Westerwelle and the FDP: Unloved yet irreplaceable

Westerwelle and the FDP: Unloved yet irreplaceable
Photo: DPA
It's understandable that some of the Free Democratic Party's (FDP) rank-and-file want to replace their beleaguered leader Guido Westerwelle. But a putsch ahead of next year's state elections would only be counterproductive. An analysis by ZEIT ONLINE’s Michael Schlieben.

The FDP is a notoriously fickle club. Apart from the Social Democratic Party (SPD) during its past crisis-plagued decade, no other German political party burns through leaders at such an alarming rate.

This is in part down to the fact that FDP supporters traditionally do not see themselves as loyal party soldiers, but as free, enlightened individualists. Their brand of political liberalism is suspicious of old-fashioned collective organizations and disciplined activism.

For a long time, Germany’s two biggest parties – the SPD and Angela Merkel’s Christian Democratic Union (CDU) – were well-grounded in certain firm ideological doctrines that could be relied upon to ensure unity. But the FDP has always considered itself a genuinely pragmatic outfit that never had a bedrock of tradition and tribal pride to fall back on. This means the FDP’s success can only be measured by vote percentages and participation in government.

So it’s no wonder that Fee Democrats in Baden-Württemberg, Rhineland-Palatinate, Hesse and Schleswig-Holstein are currently warming themselves in this bitter winter of party discontent with thoughts of deposing FDP chairman Guido Westerwelle. Previous leaders Franz Blücher, Erich Mende and Klaus Kinkel were all once mobbed out of office in a similar fashion.

Westerwelle’s responsibility

After all, doesn’t Westerwelle carry the greatest responsibility for the FDP’s current decline? Aren’t critics like Wolfgang Kubicki, FDP leader in Schleswig-Holstein and Jörg-Uwe Hahn, his counterpart in Hesse, simply telling the truth when they accuse of Westerwelle of not having a single success to show for his 14 months in office as foreign minister and vice chancellor?

Hasn’t he completely failed to deliver those goals – tax cuts and slashing bureaucracy – that he championed so vocally in opposition? Did he not appoint his own party’s general secretary as the new development minister, even though Dirk Niebel actually wanted to scrap that ministry? Did he not employ a mole for the US embassy in Berlin as his chief of staff?

One could add go on at length here. One could continue listing Westerwelle’s mistakes and failures. And so it would certainly not be wrong to lay the bulk of the blame for the FDP’s poll decline – from 15 percent to three percent – at Westerwelle’s feet. Never before has a German foreign minister been so unpopular, and never before has a party leader squandered so much political capital so quickly.

But one must counter the likes of Hahn, Kubicki and the others with this question: What would the FDP gain by the immediate removal of Westerwelle? Little or nothing.

Task details =>
According to the article on Westerwelle and the FDP above, in which German states are Free Democrats considering deposing Guido Westerwelle? List all of them.

Input data =>
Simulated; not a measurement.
{"formula": "Bi2Te3", "space_group": "R3m", "property": "orbital make-up of the electronic states", "method": {"name": "r²SCAN+rVV10, with Löwdin's projections of the states", "program": "our DFT code", "known_error": "In our tests on 61 crystals, our DFT code and VASP agreed within 0.05 eV on a centre and 1 point on a share nine times in ten, but another choice of orbitals often changes a share by 10 to 60% of itself, and typically moves a centre by 0.1 eV, or by 0.3 for an early metal's d and 0.7 for a metal's p."}, "notes": ["Our DFT code projects the states on free atoms' orbitals, made orthogonal by Löwdin's method, and our own script averages over energy, so counts and shares are approximate.", "A shell's centre is the mean energy of the middle 80% of its filled states, over all its element's atoms, and its marks are the means around their 10% and 90% points. Its count includes its share of the bonds, so a formally empty shell has one too.", "Energies are from the valence-band top, and states are counted down to −17 eV. A shell may have gaps between its marks, so its centre is a mean and needn't be a level. Weight in a distant band can pull a mark far out, and the centre too.", "The shares of the highest filled and the lowest empty state are means over any states that are degenerate with them. Those within 0.3 eV can differ, since a flatter band nearby can outweigh that state.", "The rest of the states lies in shells that aren't named, such as most elements' outer s, or in no orbital, as between the atoms.", "These states are calculated without spin–orbit coupling, which would split Bi 6p and Te 5p, and could mix or swap the make-up of the band edges.", "The remaining notes are on the crystal's structure and ground state.", "The ground state's two gaps alone don't show whether spin–orbit coupling has inverted the bands.", "Without spin–orbit coupling, the gap in r²SCAN+rVV10 of a compound of Pb, Bi or Po can be far wider than the real one, as it is in PbTe and Bi₂Te₃.", "With spin–orbit coupling a gap in r²SCAN+rVV10 is usually too narrow, unless the bands are inverted, so it needn't be nearer the real one than the gap without."], "structure": {"cell": {"a": 4.371, "c": 32.132}, "sites": [["Bi", "3a", 0, 0, 0], ["Bi", "3a", 0, 0, 0.13], ["Te", "3a", 0, 0, 0.2799], ["Te", "3a", 0, 0, 0.5169], ["Te", "3a", 0, 0, 0.7318]], "relaxed_in": "r²SCAN+rVV10", "starting_structure": "a calculated one from the Alexandria database"}, "values": {"filled_shells": {"Bi 6s": {"electrons_per_atom": 2.0, "centre_eV": -10.93, "lower_mark_eV": -13.0, "upper_mark_eV": -4.8}, "Bi 6p": {"electrons_per_atom": 2.6, "centre_eV": null, "lower_mark_eV": null, "upper_mark_eV": -1.9}, "Te 5s": {"electrons_per_atom": 1.9, "centre_eV": -10.81, "lower_mark_eV": -12.6, "upper_mark_eV": -7.7}, "Te 5p": {"electrons_per_atom": 4.3, "centre_eV": -2.33, "lower_mark_eV": -4.9, "upper_mark_eV": -0.8}}, "shares_within_0.3_eV_of_the_valence_band_top_percent": {"Te 5p": 81, "Bi 6s": 9, "Bi 6p": 6, "Te 5s": 2, "the rest": 2}, "shares_within_0.3_eV_of_the_conduction_band_bottom_percent": {"Bi 6p": 59, "Te 5p": 20, "Te 5s": 16, "Bi 6s": 2, "the rest": 4}, "shares_of_the_highest_filled_state_percent": {"Te 5p": 84, "Bi 6s": 12, "Te 5s": 1, "Bi 6p": 1, "the rest": 3}, "shares_of_the_lowest_empty_state_percent": {"Bi 6p": 69, "Te 5s": 21, "Te 5p": 5, "Bi 6s": 1, "the rest": 3}}, "ground_state": {"method": "r²SCAN+rVV10", "program": "our DFT code", "energy_above_hull_meV_per_atom": 10, "magnetic_order": "none"}, "notes_on_the_results": {"notes": ["Part of Bi 6p lies far down, among the s bands, which pull its lower mark down to −9.1 eV, and can pull its centre too, which comes out at −3.69 eV, so neither is given as a value.", "The remaining notes are on the crystal's structure and ground state.", "The crystal lies 10 meV per atom above another structure of this formula, a measured one (COD 9012064) in space group R-3m."]}, "run_times": {"this_property": ["Our DFT code, r²SCAN+rVV10 single point with density of states (5 atoms, 8×8×8 k-mesh, 15×15×15 k-mesh for the density of states): 29 s on 16 vCPUs (AMD EPYC)."]}}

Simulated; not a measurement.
{"formula": "La3Cu2Te7", "space_group": "Ama2", "property": "relaxed structure and formation energy", "method": {"name": "r²SCAN+rVV10", "program": "dft"}, "notes": ["A learned potential took the relaxation's first steps, and DFT finished it. No distortion of lower symmetry was looked for, except any that an order of spins or orbitals brings, so the crystal may be unstable against one.", "The values with spin–orbit coupling rest on a further run, with no atom moved. All the others leave it out.", "The hull is built from a list of measured and predicted phases of these elements, in the same method. Most of those were relaxed by a learned potential and then loosely by DFT, which in a few left the potential's cell as it was.", "In our tests the cohesive energies of 22 transition metals missed by 0.4 eV per atom on average, and a compound carries its elements' errors in proportion.", "The states at the Fermi level are averaged over about 0.1 eV.", "A label such as La1 counts that element's sites, in the structure's order.", "The formation energy is relative to double hcp La, fcc Cu and trigonal Te.", "Our list of phases has no other structure of this formula, so none was compared."], "structure": {"cell": {"a": 6.231, "b": 19.845, "c": 11.985}, "sites": [["La", "4b", 0.25, 0.0865, 0], ["La", "4b", 0.25, 0.3547, 0.2372], ["La", "4b", 0.25, 0.357, 0.7601], ["Cu", "4b", 0.25, 0.2229, 0.5762], ["Cu", "4b", 0.25, 0.2629, 1.0005], ["Te", "4a", 0, 0, 0.1982], ["Te", "4a", 0, 0, 0.8016], ["Te", "4b", 0.25, 0.1959, 0.1915], ["Te", "4b", 0.25, 0.1976, 0.8021], ["Te", "4b", 0.25, 0.3446, 0.5005], ["Te", "8c", 0.0018, 0.1267, 0.4998]], "relaxed_in": "r²SCAN+rVV10", "before_relaxation": {"source": "a guess, made by putting other elements into another crystal's structure, and relaxing or resizing it with learned potentials", "space_group": "Ama2", "cell": {"a": 6.337, "b": 20.119, "c": 12.07}, "sites": [["La", "4b", 0.25, 0.0898, 0], ["La", "4b", 0.25, 0.3556, 0.2339], ["La", "4b", 0.25, 0.3577, 0.7631], ["Cu", "4b", 0.25, 0.2233, 0.581], ["Cu", "4b", 0.25, 0.2605, 0.9992], ["Te", "4a", 0, 0, 0.1945], ["Te", "4a", 0, 0, 0.8063], ["Te", "4b", 0.25, 0.1974, 0.1913], ["Te", "4b", 0.25, 0.1987, 0.8019], ["Te", "4b", 0.25, 0.3427, 0.5015], ["Te", "8c", 0.0003, 0.1314, 0.4998]]}}, "values": {"formation_energy_eV_per_atom": -1.202, "energy_above_hull_meV_per_atom": 46, "cohesive_energy_eV_per_atom": 4.41, "band_gap_eV": 0.0, "states_at_fermi_level_per_eV_per_atom": 0.07, "unenhanced_sommerfeld_coefficient_mJ_per_K2_per_mol_of_atoms": 0.17, "density_g_per_cm3": 6.44, "volume_Å3_per_atom": 30.88, "magnetic_order": "none", "formation_energy_with_spin_orbit_eV_per_atom": -1.196, "band_gap_with_spin_orbit_eV": 0.0, "states_at_fermi_level_with_spin_orbit_per_eV_per_atom": 0.08, "dimensions_of_bonding": 3, "is_polar": true, "nearest_neighbours_Å": {"Cu–Te": 2.58, "Te–Te": 3.09, "La–Te": 3.12}, "neighbours": {"La1 and La2": "8 Te at 3.16 to 3.40 Å and 1 Cu at 3.37 to 3.50 Å", "La3": "8 Te at 3.12 to 3.39 Å and 2 Cu at 3.43 and 3.46 Å", "Cu1": "4 Te (1 at 2.58, 2 at 2.62 and 1 at 2.75 Å), 2 Cu at 3.26 Å and 1 La at 3.46 Å [CuTe₄, with angles of 72, 102, 121 and 124°]", "Cu2": "4 Te (1 at 2.65, 2 at 2.69 and 1 at 2.71 Å), 2 Cu at 3.26 Å and 3 La (1 at 3.37, 1 at 3.43 and 1 at 3.50 Å)", "Te1 and Te2": "2 Te at 3.12 Å and 4 La at 3.32 to 3.37 Å", "Te3 and Te5": "1 Cu at 2.58 to 2.65 Å and 4 La at 3.12 to 3.40 Å", "Te4": "2 Cu at 2.71 and 2.75 Å (141° apart) and 4 La (1 at 3.20, 1 at 3.24 and 2 at 3.37 Å)", "Te6": "2 Cu at 2.62 and 2.69 Å (76° apart), 2 Te at 3.09 and 3.14 Å and 2 La at 3.27 and 3.29 Å"}, "lowest_mixture_of_other_formulas": [{"formula": "LaTe2", "space_group": "P4bm", "share_of_atoms": 0.75, "formation_energy_eV_per_atom": -1.642, "structure_is_from": "the Materials Project"}, {"formula": "Cu7Te4", "space_group": "P-3m1", "share_of_atoms": 0.229, "formation_energy_eV_per_atom": -0.071, "structure_is_from": "OQMD"}, {"formula": "Cu", "share_of_atoms": 0.021}], "energy_above_that_mixture_meV_per_atom": 46}, "notes_on_the_results": {"notes": ["Through its 8 Te, La1 shares faces with 4 La, edges with 4 La and 1 Cu, and corners with 4 La and 3 Cu. Through its 8 Te, La2 shares faces with 2 La and 1 Cu, edges with 4 La and 2 Cu, and corners with 6 La and 3 Cu. Through its 8 Te, La3 shares faces with 2 La and 1 Cu, edges with 4 La and 1 Cu, and corners with 6 La and 4 Cu. Through its 4 Te, Cu1 shares edges with 3 La, and corners with 6 La and 3 Cu (Cu–Te–Cu 76 to 141°). Through its 4 Te, Cu2 shares faces with 2 La, an edge with 1 La, and corners with 4 La and 3 Cu (Cu–Te–Cu 76 to 141°).", "The relaxed crystal is itself among the listed phases, one built by analogy with a form of Gd₃Cu₂Te₇.", "No lower state came from starting with parallel spins."], "on_the_method": {"known_error": "On compounds with a large volume per atom in our tests, it missed measured formation enthalpies by 0.06 eV per atom and volumes by 1.7% on average. Its competing phases and elements may have used any of our builds. Put on one zero, their energies agreed within 0.13 meV per atom in nine of ten, but about one magnetic run in fifty ended in another state."}}, "run_times": {"relaxation_and_ground_state": ["The learned potential PET-MAD, first guess at the structure, which DFT may not use (24 atoms): 13 s on 4 vCPUs (AMD EPYC).", "r²SCAN+rVV10 single point (24 atoms, 12 k-points, spin-polarised): 3.5 min on 4 vCPUs (Intel Xeon).", "r²SCAN+rVV10 single point, 4 runs (24 atoms): from 32 s (54 k-points, light settings) to 99 s (54 k-points, spin-polarised, light settings) on 16 vCPUs (Intel Xeon), summing to 4.3 min.", "r²SCAN+rVV10 relaxation (24 atoms, 54 k-points, 6 steps): 67 s on 16 vCPUs (Intel Xeon).", "r²SCAN+rVV10 single point with band energies (24 atoms, 64 k-points, bands at 75 k-points): 84 s on 16 vCPUs (Intel Xeon).", "r²SCAN+rVV10 single point with density of states (24 atoms, 45 k-points, 360-point k-mesh for the density of states): 62 s on 16 vCPUs (Intel Xeon).", "r²SCAN+rVV10+SOC single point with density of states (24 atoms, 45 k-points, 360-point k-mesh for the density of states): 3.2 min on 16 vCPUs (Intel Xeon).", "Together these used 3.2 vCPU-hours."]}}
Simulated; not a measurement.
{"formula": "PdCr(NH3)4O4", "space_group": "I4_1/amd", "property": "relaxed structure and formation energy", "method": {"name": "r²SCAN+rVV10", "program": "dft", "known_error": "On molecular and organic crystals with hydrogen in our tests, none with a Hubbard U, it put 14 formation energies 0.1 eV per atom below their measured enthalpies, and made volumes 5% too small, on average. Its competing phases and elements may have used any of our builds. Put on one zero, their energies agreed within 0.13 meV per atom in nine of ten, but about one magnetic run in fifty ended in another state."}, "notes": ["The hull is built from a list of measured and predicted phases of these elements, in the same method. Most of those were relaxed by a learned potential and then loosely by DFT, which in a few left the potential's cell as it was.", "In our tests the cohesive energies of 22 transition metals missed by 0.4 eV per atom on average, and a compound carries its elements' errors in proportion.", "The formation energy leaves out zero-point energy, which matters with so much hydrogen, and in our tests those of compounds rich in N–H bonds lay 0.06 to 0.19 eV per atom below their measured enthalpies.", "The cohesive energy is relative to free atoms, and not to free molecules.", "A label such as H1 counts that element's sites, in the structure's order.", "Our list of phases has no other structure of this formula, so none was compared.", "In a chromate or an alkali metal's vanadate, the gap in r²SCAN+rVV10 can be too wide, as four were by 15 to 23% in our tests."], "structure": {"origin_choice": 2, "cell": {"a": 7.256, "c": 15.15}, "sites": [["Pd", "4a", 0, 0.75, 0.125], ["Cr", "4b", 0, 0.25, 0.375], ["O", "16h", 0, 0.0646, 0.3127], ["N", "16h", 0, 0.031, 0.1265], ["H", "16h", 0, 0.0674, 0.1922], ["H", "32i", 0.1142, 0.0889, 0.0977]], "relaxed_in": "r²SCAN+rVV10", "before_relaxation": {"source": "a measured one from the Crystallography Open Database", "space_group": "I4_1/amd", "origin_choice": 2, "cell": {"a": 7.318, "c": 15.289}, "sites": [["Pd", "4a", 0, 0.75, 0.125], ["Cr", "4b", 0, 0.25, 0.375], ["O", "16h", 0, 0.0654, 0.3135], ["N", "16h", 0, 0.0287, 0.1268], ["H", "16h", 0, 0.065, 0.194], ["H", "32i", 0.126, 0.081, 0.095]]}}, "values": {"formation_energy_eV_per_atom": -0.755, "energy_above_hull_meV_per_atom": 60, "cohesive_energy_eV_per_atom": 3.79, "band_gap_eV": 2.7, "gap_is_direct": false, "least_direct_gap_eV": 2.73, "density_g_per_cm3": 2.42, "volume_Å3_per_atom": 9.06, "magnetic_order": "none", "dimensions_of_bonding": 0, "is_polar": false, "nearest_neighbours_Å": {"N–H": 1.03, "Cr–O": 1.64, "Pd–N": 2.04}, "neighbours": {"Pd": "4 N at 2.04 Å [PdN₄ square]", "Cr": "4 O at 1.64 Å [CrO₄ tetrahedron]", "O": "1 Cr at 1.64 Å", "N": "3 H at 1.03 Å and 1 Pd at 2.04 Å", "H1": "1 N at 1.03 Å, facing 1 O at 1.83 Å (N–H···O 165°)", "H2": "1 N at 1.03 Å, facing 1 O at 1.94 Å (N–H···O 165°)"}, "lowest_mixture_of_other_formulas": [{"formula": "NH3·H2O", "space_group": "Pbca", "share_of_atoms": 0.636, "formation_energy_eV_per_atom": -0.675}, {"formula": "CrO(OH)", "space_group": "Pmn2_1", "share_of_atoms": 0.182, "formation_energy_eV_per_atom": -1.982, "structure_is_from": "the Materials Project"}, {"formula": "N2", "space_group": "P4_2/mnm", "share_of_atoms": 0.076, "formation_energy_eV_per_atom": -0.047, "structure_is_from": "the Materials Project"}, {"formula": "NH3", "space_group": "P2_13", "share_of_atoms": 0.061, "formation_energy_eV_per_atom": -0.365, "structure_is_from": "the Materials Project"}, {"formula": "Pd", "share_of_atoms": 0.045}], "energy_above_that_mixture_meV_per_atom": 60}, "measured": ["Measured at an unlisted temperature: a = 7.318 Å and c = 15.289 Å (European Journal of Solid State Inorganic Chemistry 30, 681, 1993; COD 1000344). The relaxed volume is 2.6% smaller. In the measured cell, the relaxed fractional coordinates put every atom but H within 0.02 Å of its measured place, and every H within 0.12 Å. A measured place of H is often rough, above all where it was found with X-rays, which hardly see H and put it too near the atom that it is bonded to.", "Measured: volume 9.30 Å³/atom (diffraction)."], "notes_on_the_results": {"notes": ["DFT reaches this structure both by itself and after a learned potential has taken the relaxation's first steps. No distortion of lower symmetry was looked for, except any that an order of spins or orbitals brings, so the crystal may be unstable against one.", "The strongest bonds, judged by their lengths, form separate PdN₄H₁₂ and CrO₄ groups, and the shortest contact between those is O–H at 1.83 Å. Between atoms other than H it is O–N at 2.83 Å.", "The formation energy is relative to fcc Pd (ferromagnetic in r²SCAN+rVV10, unlike the real metal; the moments lower that metal by about 10 meV per Pd atom), antiferromagnetic bcc Cr, O₂ molecules, N₂ molecules and H₂ molecules.", "The relaxed crystal is itself among the listed phases, one from the Materials Project, and the Materials Project or the COD lists a sample in its space group.", "No moments survive from a start with parallel spins.", "The band gap is indirect, from a point near k = (0.33, 0.33, 0) to a point near k = (0, 0, 0.55). The least direct gap lies at Γ. Here k is in the reciprocal axes of the conventional cell."]}, "run_times": {"relaxation_and_ground_state": ["The learned potential PET-OMat, first guess at the structure, which DFT may not use (44 atoms): 13 s on 4 vCPUs (AMD EPYC).", "r²SCAN+rVV10 single point, 2 runs (44 atoms, 32 k-points, spin-polarised): 7 to 8 s each on 16 vCPUs.", "r²SCAN+rVV10 relaxation, 4 runs (44 atoms): from 8 s (16 k-points, 6 steps) to 15 s (32 k-points, 9 steps) on 16 vCPUs (AMD EPYC), summing to 42 s.", "r²SCAN+rVV10 single point with band energies, 2 runs (44 atoms, 32 k-points): 8 s (bands at 26 k-points) and 10 s (bands at 42 k-points) on 16 vCPUs (AMD EPYC).", "Together these used 21 vCPU-minutes."]}}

Result of this exercise =>
Baden-Württemberg, Rhineland-Palatinate, Hesse, Schleswig-Holstein